The Journal Gazette
Saturday, June 22, 2019 1:00 am

Before man died, plant paid fines

$9,000 to settle safety violations at Bluffton firm


The Bluffton plant where an Ohio man died this week in an industrial accident was fined in April for safety violations, according to online records of the federal Occupational Health and Safety Administration.

Ryan West, 42, of Bainbridge, Ohio, was trapped in machinery Wednesday while working at the Valero Renewable Fuels ethanol plant at 1441 S. Adams St. in Bluffton, authorities said.

In April, the plant was fined $9,000 by OSHA, $4,500 for each of two serious violations, after an inspection, according to the records. Another serious violation was found, but it did not result in a fine. 

The inspection came after a referral, which means that someone was concerned about safety conditions. The complaint was made in late February. The case remains open.

The online records do not provide a narrative about the violations at the facility. But two of the violations, one of which did not result in a fine, involved lockout-tagout procedures, which ensure a machine will not engage accidentally. The other involved unspecified general machinery precautions.

The violations are not the only ones at the plant, according to online records.

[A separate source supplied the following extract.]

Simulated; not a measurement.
{"formula": "LaRhCuGa2", "space_group": "P4/nmm", "property": "optical response and colour of a metal", "method": {"name": "r²SCAN", "program": "dft", "known_error": "In our tests on 21 metals, its reflectance near 633 nm missed the measured one by 4 percentage points in the median, but by 19 to 28 in copper, TiN and AuAl₂, and in an earlier test by 38 in VN."}, "notes": ["The spectrum is that of independent particles, without local fields or spin–orbit coupling. The free electrons' damping isn't calculated, but taken as 0.1 eV. The transitions between bands are smeared by 0.1 eV, and their lifetimes, which would smooth peaks and dips, are left out.", "A reflectance is a flat surface's at normal incidence, and the colour is that of its mirror reflection in daylight. They and ε are means over polarisations. The film is free-standing and has that mean ε, and the sunlight is AM1.5G. The sphere is far smaller than the wavelength, and a value for a range is a mean over photon energy.", "r²SCAN puts the filled d bands of Cu too high, so any transitions from them begin too low, in a true metal by some tenths of an eV. r²SCAN misplaces the f levels of La, so the transitions from or to them are unreliable.", "The lowest plasmon is taken as the first energy at which ε₁ rises through zero with an ε₂ under 2, or under 5 if that zero is sharp. The strongest peak of energy loss can lie far higher. Over 8 eV ε₁ often grazes zero, so the plasmon can be many eV wide, and another zero could have counted. Its energy hasn't been tested against measurement."], "values": {"unscreened_plasma_energy_of_free_electrons_eV": 4.26, "least_unscreened_plasma_energy_over_polarisations_eV": 3.83, "polarisation_of_plasmon_and_onset": "across c", "lowest_plasmon_eV": 13.2, "interband_onset_eV": null, "reflectance_percent": {"450 nm": 51, "550 nm": 58, "633 nm": 61, "650 nm": 61}, "permittivity_at_633_nm": {"ε1": -8.3, "ε2": 22}, "interband_ε2": {"0.5 eV": 86, "0.75 eV": 45, "1 eV": 36, "1.25 eV": 29, "1.5 eV": 26, "2 eV": 20, "3 eV": 9.0, "5 eV": 7.0}, "plasmonic_quality_−ε1/ε2_at_633_nm": 0.39, "colour_CIELAB": {"L*": 81, "a*": 0, "b*": 7, "C*": 7}, "sunlight_absorbed_by_an_opaque_piece_percent": 37, "daylight_through_a_10_nm_film_percent": 27, "width_of_hyperbolic_range_eV": 0.0, "absorption_of_a_small_sphere_in_water_um2_per_um3": {"400 to 700 nm": 21, "700 to 1350 nm": 4.9}, "mean_interband_ε2_from_800_to_2500_nm": 41}, "structure": {"origin_choice": 2, "cell": {"a": 4.309, "c": 9.941}, "sites": [["La", "2c", 0.25, 0.25, 0.2459], ["Rh", "2a", 0.75, 0.25, 0], ["Cu", "2c", 0.25, 0.25, 0.6271], ["Ga", "2b", 0.75, 0.25, 0.5], ["Ga", "2c", 0.25, 0.25, 0.8763]], "relaxed_in": "r²SCAN", "starting_structure": "a calculated one from the Open Quantum Materials Database"}, "ground_state": {"method": "r²SCAN", "program": "dft", "energy_above_hull_meV_per_atom": 1, "magnetic_order": "none"}, "notes_on_the_results": {"notes": ["The free electrons' plasma energy is 4.26 eV (4.5 across c and 3.8 along c). The plasmon is given for light polarised across c, where the crystal conducts best. That polarisation's ε₁ first rises through zero at 6.62 eV, but with an ε₂ of 4.4 that is too damped to count as a plasmon. With such a loss a zero counts only if its width is under a fifth of its energy, and this one's width is 3.54 eV. The lowest zero that is sharp, or has little loss, is the plasmon at 13.20 eV.", "For light polarised across c, the ε₂ of the transitions between bands is already over 1 at 0.3 eV, the lowest energy that is looked at, so no onset is given. A clear window, in which it stays under 1 just above the plasmon, is looked for only where the plasmon lies under 5 eV.", "At 633 nm, by axis, ε is −11 + 27i across c and −3.2 + 11i along c. Depending on the polarisation, it reflects 67% across c and 51% along c, a contrast of 16 points.", "The absorption of a small sphere of it in water has no strong, clear peak between 0.5 and 5 eV, but rises to 73 μm² per μm³ by 5 eV. The sphere's plasmon needs ε₁ near −3.5 and a small ε₂.", "From 2.32 eV to 4.45 eV, ε₁ is negative for one polarisation and positive for another, and that is the widest of several such stretches. But to count as hyperbolic it has to be larger in size than ε₂ in both, and no such range is 0.05 eV wide. Within that stretch it comes nearest at 3.22 eV, where ε is −2.1 + 8.0i across c and 2.5 + 9.9i along c."]}, "run_times": {"this_property": ["r²SCAN single point with independent-particle optics (10 atoms, 294 k-points, 147-point k-mesh for the optics, 165 bands, k·p interpolation between the k-points): 73 s on 4 vCPUs (AMD EPYC)."]}}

In 2011, when the plant was owned by Green Plains Renewable Energy, a serious violation regarding oxygen-gas welding and cutting brought a $1,500 fine, later reduced to $975 in an informal settlement.

In January 2012, a safety inspection was conducted, but the case was closed eight days later without a fine.

West was not an employee of Valero but was an outside contractor working for Diversified Industrial Services of Leesburg, Ohio, according to a company statement issued Wednesday. West was performing maintenance work on a large auger, authorities said.

The Indiana Occupational Safety and Health Administration opened an inspection of the facility this week after being contacted by the company, state Department of Labor officials confirmed. 

In its statement on Wednesday, the company said it was cooperating with investigations by state and local officials.